Exercise details:
Please copy the lines below exactly, from the first one through the line showing "RPBE//rev-vdW-DF2 run on".

::: Recorded information

DFT results

DD-PBE0 on HSE06 geometries run on HfZrO4 (Pc), La on Zr's site, polar orthorhombic phase, Hf and Zr in alternate (001) planes, charge 0, spin 1/2, about C1 symmetry, nucleus: La with 8 O at 2.30 to 2.94 Å, part of the defect, 2.32 Å from the atom with the most spin (remark: a lower, rearranged state exists) finished: net spin on the atom (in its Voronoi cell) = 0.032 electrons
r2SCAN run on monoclinic HfO2 (P21/c), C on O's site next to Sr on Hf's site, charge +4, at a 3-fold site of O, C1 symmetry, local vibrational mode: the 3rd highest of 4, mostly of atoms other than the defect's C (remark: its lab check passed, but had no case like this) finished: harmonic wavenumber = 1089 cm-1
RPBE//rev-vdW-DF2 run on elementary step Rh(CH2CHCH2)(CO)2* + O* → Rh(CO)2* + CH2CHCH2O* on Rh(111) (remark: the saddle is only one stage's, and another may be higher; DFT didn't follow the whole path) finished: activation barrier from the separately adsorbed reactants = 1.81 eV
spin-polarized r2SCAN+rVV10 on geometries relaxed without spin run on ferroelectric Pca2_1 Hf0.5Zr0.5O2(001) film sandwiched between Ti-terminated TiN(111) electrodes under short-circuit conditions, 8 cation planes thick, ordered alloy, rock-salt TiN strained to fit the film, abrupt single-domain model, polarization counted from cubic fluorite, with Ti in place of all the outermost cations at its top interface, polarized toward the top interface (remark: the same calculation in HSE06 missed its lab check; sensitive to spin; the film became distorted at an interface) finished: electron barrier (interface that the polarization points away from) = 0.86 eV, electron barrier (interface that the polarization points toward) = 0.65 eV, hole barrier (interface that the polarization points away from) = 3.75 eV, hole barrier (interface that the polarization points toward) = 3.96 eV
r2SCAN run on amorphous InGaZnO4 quenched at 3 K/ps, O atom (bonded to 1 In and 2 Ga; 3.71 Å from the defect) at interstitial H (charge -1; as H on metal; nearest metals Zn at 1.8 Å, In at 1.9 Å, Zn at 2.5 Å, In at 3.4 Å and Zn at 3.5 Å) (remark: not checked against measurements; a learned potential made the glass; usually not the lowest form at this charge; includes a lasting rearrangement of the glass; without the cell's charged background, about 0.2 eV higher per unit of positive charge; with the core hole its sign may differ) finished: initial-state O 1s binding-energy shift (relative to its element's mean in the defect-free film) = -0.30 eV, initial-state O 1s binding-energy shift (relative to the same atom without the defect) = 0.05 eV
DD-RSH-CAM run on 4H-SiC, F substitutional on C, site 2b, first coordination shell 4 × Si, average site–Si distance 1.88 Å (remark: a charge may not be stable) finished: zero phonon line (electron capture at charge +2) = 2.07 eV, relaxation energy (electron capture at charge +2) = 0.66 eV, mean phonon energy (electron capture at charge +2) = 41 meV, lower bound on the Huang Rhys factor (electron capture at charge +2) = 16.3, classical barrier to nonradiative capture (electron capture at charge +2) = 0.74 eV, emission peak if radiative (electron capture at charge +2) = 1.40 eV
RPBE run on H at the Σ3 (112) symmetric tilt boundary with a [1-10] tilt axis in fcc copper, solute coverage of 1.6 nm⁻² (remark: the same calculation in r2SCAN missed its lab check) finished: segregation energy from its most stable site in bulk Cu (negative if bound) (most stable site) = -0.05 eV
ωB97M-V//ωB97X-D3(BJ) run on the gas-phase dissociation BCl3(NMe3)⁻ (in loosely held pieces) → BCl2(NMe3)⁻ (as loosely held pieces) + Cl (remark: not checked against measurements; the ion is at best metastable; a dipole-bound anion wouldn't show in this basis) finished: dissociation energy at 0 K = 4.15 eV
transition-state theory on optB88-vdW//r2SCAN+rVV10 run on bare Mo(110) slab, Mo(CO)6 adsorbed on a full inhibitor layer of butylamine (bound by BuNH2 → C4H10N* + ½ H2; 5.9 per nm²), less one molecule per cell,, 1.54 nm² periodic slab, gas held at 10 Pa (remark: not checked against measurements; it binds more strongly between the inhibitors; its electronic state is in doubt; with estimated vibrations) finished: log10 of the equilibrium fractional coverage by the intact molecule, ignoring reactions (250 °C) = -7.0
r2SCAN+rVV10//rev-vdW-DF2 run on reaction TiF* + H* → Ti* + HF* on Si/Ti-terminated C54-TiSi2(131) (axes a < b < c) (remark: the same calculation in rev-vdW-DF2 missed its lab check; only an estimate, as no saddle converged) finished: activation barrier from the separately adsorbed reactants = 2.08 eV
r2SCAN+rVV10 run on GeH4 adsorbed on bare α-quartz SiO2(0001) with siloxane-bridge termination, intact molecule, surface coverage 0.70 nm^-2 finished: shortest nonbonded distance from adsorbate Ge to surface O = 3.29 Å, largest change in Ge-H bond length on adsorption = 0.003 Å
optB88-vdW//rev-vdW-DF2 run on the reaction Rh(C2H5)F3* → RhF3* + C2H5* on Al/Rh-terminated RhAl(110) (remark: this method puts whole depositions too far uphill) finished: reaction energy (each species adsorbed separately) = 1.34 eV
Simulation summary

When unstrained AgAlO2 (3-layer polytype, R-3m) is measured, the highest zone-centre phonon is 711 cm⁻¹ (powder, Raman). delafossite silver aluminum oxide (R-3m, No. 166) (shear strain of +1.5% between the [0001] and [11-20] directions) was studied in GGA-PBEsol (remark: without LO-TO splitting), where its highest phonon wavenumber at q = 0 (without LO–TO splitting) equals 693 1/cm.
Within GGA-PBEsol, Cs3NaW2O8 (P-3m1) is found to have a mean electronic dielectric constant ε∞ of 2.867, a long-wavelength index of refraction (isotropic average) of 1.693 and an optical birefringence (extraordinary minus ordinary) of 0.041.
Within r²SCAN, velikite (Cu2HgSnS4) (-1% [110] uniaxial strain) is found to have a mean ε_trans of 0.335 %.
Within r²SCAN, Sc2Ru3Ni (R-3m, No. 166) is found to have a bulk resistivity × MFP, c direction of 71.29 10⁻¹⁶ Ω m².
Within MACE-MPA-0 (machine-learned potential), GaAlBP3 (Imm2, No. 44) is found to have a formation energy per atom of -0.27 eV/atom.
CoPtF6 (R-3) (+1.6% biaxial strain in the (10-10) plane) was studied in r²SCAN (remark: without LO-TO splitting), where its highest phonon wavenumber at q = 0 (without LO–TO splitting) equals 555 1/cm.
CoBi2O6 (P-31m) (+0.8% uniaxial strain along [0001]) was studied in SevenNet-l3i5 (machine-learned potential), where its lowest zone-center optical phonon frequency (negative if imaginary) equals 39.43 1/cm.
Within GGA-PBEsol, NbW4Mo (P-1, No. 2) is found to have a DOS within ~0.4 eV of EF of 0.430 states/eV per atom.
Within Stillinger-Weber (force field), Cd2SSe (P-4m2) (+4.5% biaxial strain in the (110) plane, other dimensions held) is found to have a strain energy of 41.30 meV atom⁻¹ and a mean in-plane stress (negative in compression) of 5.176 GPa.
ZrTi2Pd3Zn6 (Imm2, No. 44) was studied in r²SCAN, where its average volume per atom equals 15.0 Å³ per atom.
YIrH6 (R-3m, No. 166) was studied in HSE, where its formation energy per atom equals -0.56 eV/atom.
Within r²SCAN, CsIrO2 (P-3m1) is found to have a static εr of 13.8.
Ga2ZnGeO6 (R3) was studied in SevenNet-0 (machine-learned potential) (remark: without LO-TO splitting), where its highest phonon wavenumber at q = 0 (without LO–TO splitting) equals 656 1/cm.
Within PBEsol+D3(BJ), H2InI5 (P1, No. 1) is found to have a formation energy per atom of -0.72 eV/atom.
RhPt3 (I4/mmm, No. 139) was studied in r²SCAN, where its bulk resistivity × MFP, basal plane equals 3.657 10⁻¹⁶ Ω m² and its bulk resistivity × MFP, c direction equals 4.170 10⁻¹⁶ Ω m².
Within GGA-PBEsol, KGaSe2 (I4/mcm, No. 140) is found to have an elastic modulus C13 of 9.12 GPa, an elastic modulus C33 of 86.52 GPa, an elastic modulus C44 of 13.14 GPa, a VRH Poisson's ratio of 0.242, a longitudinal sound velocity vl (polycrystalline) of 3.295 km s⁻¹ and a polycrystalline shear wave velocity of 1.922 km s⁻¹.
AgScIrPt (F-43m, No. 216) was studied in r²SCAN, where its formation energy per atom equals -0.46 eV/atom.
AgHg2GaTe4 (I-42m) was studied in r²SCAN, where its average volume per atom equals 33.0 Å³ per atom.
Within GW (G0W0@HSE06), thortveitite-type dicalcium diarsenate is found to have a computed Eg^dir of 7.301 eV.
Within SOGGA, SrEuAu2P2 (Imm2, No. 44) (lattice fixed to that of SrCaAu2P2) is found to have a DOS within ~0.4 eV of EF of 1.326 states/eV per atom, a spin polarisation in the vicinity of the Fermi level of 87.59 % and a maximum local spin moment of 6.542 Bohr magnetons.
FeCu2Sn4 (I4/mmm) was studied in PET-OMat-S (machine-learned potential), where its average volume per atom equals 19.5 Å³ per atom.
Within r²SCAN+rVV10, monoclinic hafnium molybdate (C2/c, No. 15) ((001)-plane biaxial strain: +1%) is found to have an average volume per atom of 12.9 Å³ per atom.
In experiments on unstrained GdTaO4 (C2/c), the saturation moment per atom is 1.147 μB (powder, saturating magnetisation at 2 K and 9 T). GdTaO4 (gadolinium orthotantalate) (P2/c, No. 13) ((001)-plane biaxial strain: +2%) was studied in r²SCAN, where its net magnetization equals 1.17 μ_B/atom.
V4FeW3 (Im-3m) (+1.8% shear strain between [110] and [001]) was studied in GGA-PBEsol, where its DOS within ~0.2 eV of EF equals 0.541 states/eV per atom, its strain energy equals 1.078 meV atom⁻¹ and its σ_shear equals 1.514 GPa.
In3PSb2 (P3m1, No. 156) was studied in r²SCAN, where its formation energy per atom equals -0.23 eV/atom.
Within GGA-PBEsol, YScCu2Te4 (P2/m, No. 10) is found to have a G_VRH of 24.22 GPa, a Young's modulus E in the Hill approximation of 62.15 GPa, a VRH Poisson's ratio of 0.283, a longitudinal sound velocity vl (polycrystalline) of 3.606 km s⁻¹, a polycrystalline shear wave velocity of 1.983 km s⁻¹ and a Debye temperature from elastic wave velocities of 222.2 K.
Within GGA-PBEsol, Ca2PtAu (P4/mmm, No. 123) is found to have a bulk resistivity at room temperature of 11.1 uOhm cm.
Within GGA-PBEsol, Rb2PdF5 (P4/mmm, No. 123) is found to have a bulk modulus B of 23 GPa.
Within r²SCAN, HgZnSe2 (P-4m2) (at 1.5 GPa) is found to have an average volume per atom of 25.3 Å³ per atom.
NaAlSe2 (R-3m) was studied in r²SCAN, where its lattice constant a equals 3.749 Å, its c lattice constant equals 20.60 Å, its ρ_calc equals 4.131 g/cm³ and its avg. NN distance rNN equals 2.677 Å.
Within GGA-PBEsol, Zn3Ga (R-3m, No. 166) is found to have a formation energy per atom of 0.03 eV/atom.
Ba4N2HBr (R-3m, No. 166) ((0001)-plane biaxial strain: +1.5%) was studied in r²SCAN, where its lattice constant a equals 4.137 Å, its c lattice constant equals 43.97 Å, its ρ_calc equals 5.031 g/cm³, its avg. NN distance rNN equals 2.914 Å, its shortest Br nearest-neighbour distance equals 3.454 Å and its longest Br–X distance (X = first-shell neighbor) equals 3.454 Å.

::::::

Result:
DFT results

DD-PBE0 on HSE06 geometries run on HfZrO4 (Pc), La on Zr's site, polar orthorhombic phase, Hf and Zr in alternate (001) planes, charge 0, spin 1/2, about C1 symmetry, nucleus: La with 8 O at 2.30 to 2.94 Å, part of the defect, 2.32 Å from the atom with the most spin (remark: a lower, rearranged state exists) finished: net spin on the atom (in its Voronoi cell) = 0.032 electrons
r2SCAN run on monoclinic HfO2 (P21/c), C on O's site next to Sr on Hf's site, charge +4, at a 3-fold site of O, C1 symmetry, local vibrational mode: the 3rd highest of 4, mostly of atoms other than the defect's C (remark: its lab check passed, but had no case like this) finished: harmonic wavenumber = 1089 cm-1
RPBE//rev-vdW-DF2 run on elementary step Rh(CH2CHCH2)(CO)2* + O* → Rh(CO)2* + CH2CHCH2O* on Rh(111) (remark: the saddle is only one stage's, and another may be higher; DFT didn't follow the whole path) finished: activation barrier from the separately adsorbed reactants = 1.81 eV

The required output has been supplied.